Independent indeed. Lancaster would go on to pursue roles that challenged his already diverse career, most notably with the Italian epic The Leopard. By forming a bond with director Luchino Visconti, Lancaster entered a new phase of his career that opened himself to new roles and projects from filmmakers abroad.
In discussing his title role in The Bird Man of Alcatraz, Lancaster expressed his critical view of America’s prison system. Lancaster confirmed that the film presented “the question whether or not prison serves any purpose at all, in terms of even protecting society and, certainly, what does it ever do for those who are the inmates of prisons.” Lancaster clarified his position by branding rehabilitation as a “ridiculous word, because it simply does not occur.” Known for his strong stance on social issues, from supporting the civil rights movement early in his career to his fight for AIDS awareness later in life, Lancaster was never afraid to be vocal on important topics when it was considered unfashionable to do so.

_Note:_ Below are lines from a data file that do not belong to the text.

{"formula": "Cd2BeS2Se", "sg": "Imm2", "xc": "DFT (r2SCAN)", "orientationally averaged effective hole mass (harmonic average) [m_e]": 0.381}
{"formula": "LiIBr2", "sg": "R-3m", "xc": "DFT (PBEsol)", "orientationally averaged effective hole mass (harmonic average) [m_e]": 0.985, "C11 [GPa]": 21.53, "C12 [GPa]": 8.49, "C13 [GPa]": 12.29, "C33 [GPa]": 94.95}
{"formula": "C4H4I2", "sg": "P-1, triclinic", "xc": "r2SCAN+D3(BJ)", "remark": "doubtful", "orientationally averaged effective hole mass (harmonic average) [m_e]": 2.806}
{"formula": "ZnBi2O6", "sg": "Pnnm, orthorhombic", "xc": "DFT (r2SCAN)", "orientationally averaged effective hole mass (harmonic average) [m_e]": 3.194}
{"formula": "Bi3SbSeTe5", "sg": "R3m, rhombohedral", "xc": "rev-vdW-DF2", "remark": "doubtful: the gap is so narrow that the bands may be inverted", "orientationally averaged effective hole mass (harmonic average) [m_e]": 0.099}
{"formula": "AuP3O8", "sg": "C2/m, monoclinic", "xc": "DFT (LDA)", "orientationally averaged effective hole mass (harmonic average) [m_e]": 3.951}
{"formula": "Be4FeSn", "sg": "F-43m, cubic", "xc": "AM05", "orientationally averaged effective hole mass (harmonic average) [m_e]": 0.409, "Hill shear modulus [GPa]": 105.0, "modulus of elasticity (Hill average) [GPa]": 257.3, "C11 [GPa]": 318.1, "C12 [GPa]": 75.07}
{"formula": "PbSrSc4O8", "sg": "P-31m, trigonal", "xc": "SCAN+rVV10", "remark": "doubtful", "orientationally averaged effective hole mass (harmonic average) [m_e]": 3.280}
{"formula": "C8H6I4", "sg": "P-1, triclinic", "xc": "r2SCAN+D3(BJ)", "orientationally averaged effective hole mass (harmonic average) [m_e]": 1.203}
{"formula": "C6H4N2O", "sg": "P21/c", "case": "at 0.5 GPa", "xc": "r2SCAN+D3(BJ)", "remark": "doubtful", "orientationally averaged effective hole mass (harmonic average) [m_e]": 3.994}
{"formula": "CH4N2Se", "sg": "P4/nmm, tetragonal", "case": "pressurized to 2 GPa", "xc": "rev-vdW-DF2", "remark": "doubtful", "orientationally averaged effective hole mass (harmonic average) [m_e]": 1.581}
{"formula": "rhombohedral double perovskite Ba2BiTaO6", "xc": "DFT (r2SCAN)", "remark": "doubtful", "orientationally averaged effective hole mass (harmonic average) [m_e]": 0.403}
{"formula": "Sc2O3", "sg": "C2/m, monoclinic", "case": "[001], [010] shear strain component = +1.2%", "xc": "SOGGA11", "orientationally averaged effective hole mass (harmonic average) [m_e]": 2.715}
{"formula": "GaAlSb2", "sg": "R3m", "xc": "optB88-vdW", "orientationally averaged effective hole mass (harmonic average) [m_e]": 0.071}
{"formula": "NaFeAlH6", "sg": "P312", "case": "+0.75% biaxial strain in the (0001) plane", "xc": "WC", "orientationally averaged effective hole mass (harmonic average) [m_e]": 6.419}
{"formula": "SrSnZr2O6", "sg": "R3, rhombohedral", "xc": "MS-B86bl", "orientationally averaged effective hole mass (harmonic average) [m_e]": 1.173}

While the tribute celebrated Lancaster’s illustrious career, the event was not just about looking back at the past glories of an aging screen idol. Three decades after his first film Lancaster was still able to hold intrigue over filmgoers with his upcoming projects. Audience members attempted to squeeze revelations about Bernardo Bertolucci’s 1900 from the star. Still unseen in the U.S. at the time, the film was rumored to be a masterpiece. Lancaster gushed, “Bertolucci is just brilliant. . . . I understand it is a magnificent film and I would be very surprised if it wasn’t.” The audience was enthralled as Lancaster discussed his role in the controversial scene that prompted Italian censors to temporarily ban the film. He played a “very old bumbling man of 80 who attempts to rape a little girl and who is totally incapable, totally impotent, and whose whole life becomes a kind of impotency.” For a career that will always be remembered by action roles that epitomized masculinity and sex appeal, Lancaster was unafraid to challenge his well-established image by pursuing roles that portrayed the dark side of sexual desire. Lancaster’s role in 1900 remained the buzz of the evening, carrying into the newspaper headlines of the following day where San Franciscans eagerly anticipated Lancaster’s return in his next Italian epic.